Scalability Issues in Authorship Attribution
PhD thesis, University of Antwerp.
This dissertation is about authorship attribution, the task that aims to identify the author of a text, given a model of authorial style based on texts of known authorship. In computational authorship attribution, we do not rely on in-depth reading, but rather automate the process. We take a text categorization approach that combines computational analysis of writing style using Natural Language Processing with a Machine Learning algorithm to build a model of authorial style and attribute authorship to a previously unseen text.
In traditional applications of authorship attribution - for instance the investigation of disputed authorship or the analysis of literary style - we often find large sets of textual data of the same genre and small sets of candidate authors.
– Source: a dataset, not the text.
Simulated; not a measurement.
{"formula": "BiOBr", "space_group": "P4/nmm", "property": "an insulator's band gap by Slater's half-occupation idea, a semilocal stand-in for GW", "method": {"name": "the DFT-1/2 method, starting from the crystal as relaxed in r²SCAN+rVV10", "program": "VASP 6.6.1; Quantum ESPRESSO 7.5 for the free atoms' tabulated potentials", "run_in": "PBEsol-1/2", "in_general": "Ferreira, Marques and Teles's method (2008) adds to PBEsol the change in an atom's potential on losing half an electron, cut off to give the widest gap. It is self-consistent, without spin–orbit coupling. Against Tran and Blaha's measured gaps (2017), ours average 0.3 eV too wide for 32 semiconductors (at worst 1.0), and too narrow for five wide-gap oxides (0.5), seven wide-gap halides (1.0), and copper(I) oxide and halides (0.9). Quantum ESPRESSO's atomic code gives that change in the potential, and VASP the levels. Our own scripts trim the change, add it to the PAW data, choose the shells and radii, and find the band edges.", "caveats": ["Its base functional and its rule for d shells were kept here partly because the alternatives overshot measured gaps further, and this crystal may have been among those compared."]}, "structure": {"origin_choice": 2, "cell": {"a": 3.919, "c": 8.161}, "sites": [["Bi", "2c", 0.25, 0.25, 0.1525], ["O", "2a", 0.75, 0.25, 0], ["Br", "2c", 0.25, 0.25, 0.6576]], "relaxed_in": "r²SCAN+rVV10", "starting_structure": "a measured one from the Crystallography Open Database"}, "values": {"band_gap_in_PBEsol-1/2_in_eV": 3.98, "excess_of_the_least_direct_gap_over_the_band_gap_in_PBEsol-1/2_in_eV": 0.33}, "notes_on_the_results": {"notes": ["Band gap in PBEsol-1/2, by VASP, on the structure that r²SCAN+rVV10 gave: 3.98 eV, indirect, from a point near k = (0.38, 0, 0.5) to Z. The least direct gap is 4.30 eV, at Z. Here k is in the reciprocal axes of the conventional cell.", "In plain PBEsol, the valence top's projection on the atoms' orbitals is 48% Br p, 27% O p and 22% Bi s. Bi 6s came to hold a quarter of it once another shell had been corrected. Half an electron was taken from each of Br 4p, O 2p and Bi 6s.", "The radii were scanned on a coarser k-mesh, where plain PBEsol gives a gap of 2.08 eV. With Br 4p's potential cut off at 1.74, 2.04 and 2.39 Å, the gap is 3.90, 3.98 and 3.81 eV, against 2.58 without it, so 1.98 Å was taken, at the peak of a curve through those. With O 2p's potential cut off at 1.16, 1.36 and 1.59 Å, the gap is 3.88, 3.98 and 3.87 eV, against 3.03 without it, so 1.35 Å was taken, at the peak of a curve through those. With Bi 6s's potential cut off at 0.84, 0.99 and 1.15 Å, the gap is 3.95, 3.98 and 3.94 eV, against 3.79 without it, so 0.97 Å was taken, at the peak of a curve through those.", "With the correction, the projection is 39% Br p, 31% O p and 28% Bi s at the valence top, and 76% Bi p and 13% O s at the conduction bottom. Spin–orbit coupling, which is left out, would lower a bottom of Bi p and narrow the gap.", "Band gap in r²SCAN+rVV10 itself, by our DFT code in the ground state: 2.51 eV, indirect, from a point near k = (0.4, 0, 0.5) to Z."]}, "run_times": {"this_calculation": ["VASP, PBEsol-1/2 ground state and band-edge search, with the coarser runs that choose the correction (6 atoms, 64 k-points): 4.0 min on 16 vCPUs (AMD EPYC)."]}}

Most approaches are able to reliably attribute authorship in cases like these. However, the types of data that we find online, require an approach that is able to deal with large sets of candidate authors, a large variety of topics, and often very short texts. Even though the last decades of research have brought substantial innovation, most studies only scratch the surface of the task because they are limited to small and strictly controlled problem sets. As a result, it is uncertain how any of the proposed approaches will perform on a large scale. In addition, the often vague descriptions of experimental design and the underuse of objective evaluation criteria and of benchmark data sets, cause problems for the replicability and evaluation of some studies. Since most studies focus on quantitative evaluation of results but refrain from going into detail about the features of text used to attribute authorship, it is difficult to assess the quality of their approach.
In this dissertation, we investigate whether a commonly applied text categorization approach is viable for application on a large scale - for instance in the detection of fraud or in social media analysis. In this context, scalability refers to the ability of a system to achieve consistent performance under various uncontrolled settings. We stress-test our approach by confronting it with various scalability issues and study its behavior in detail. By combining performance analysis with an in-depth analysis of features, we aim at increased insight into the strengths and weaknesses of the approach.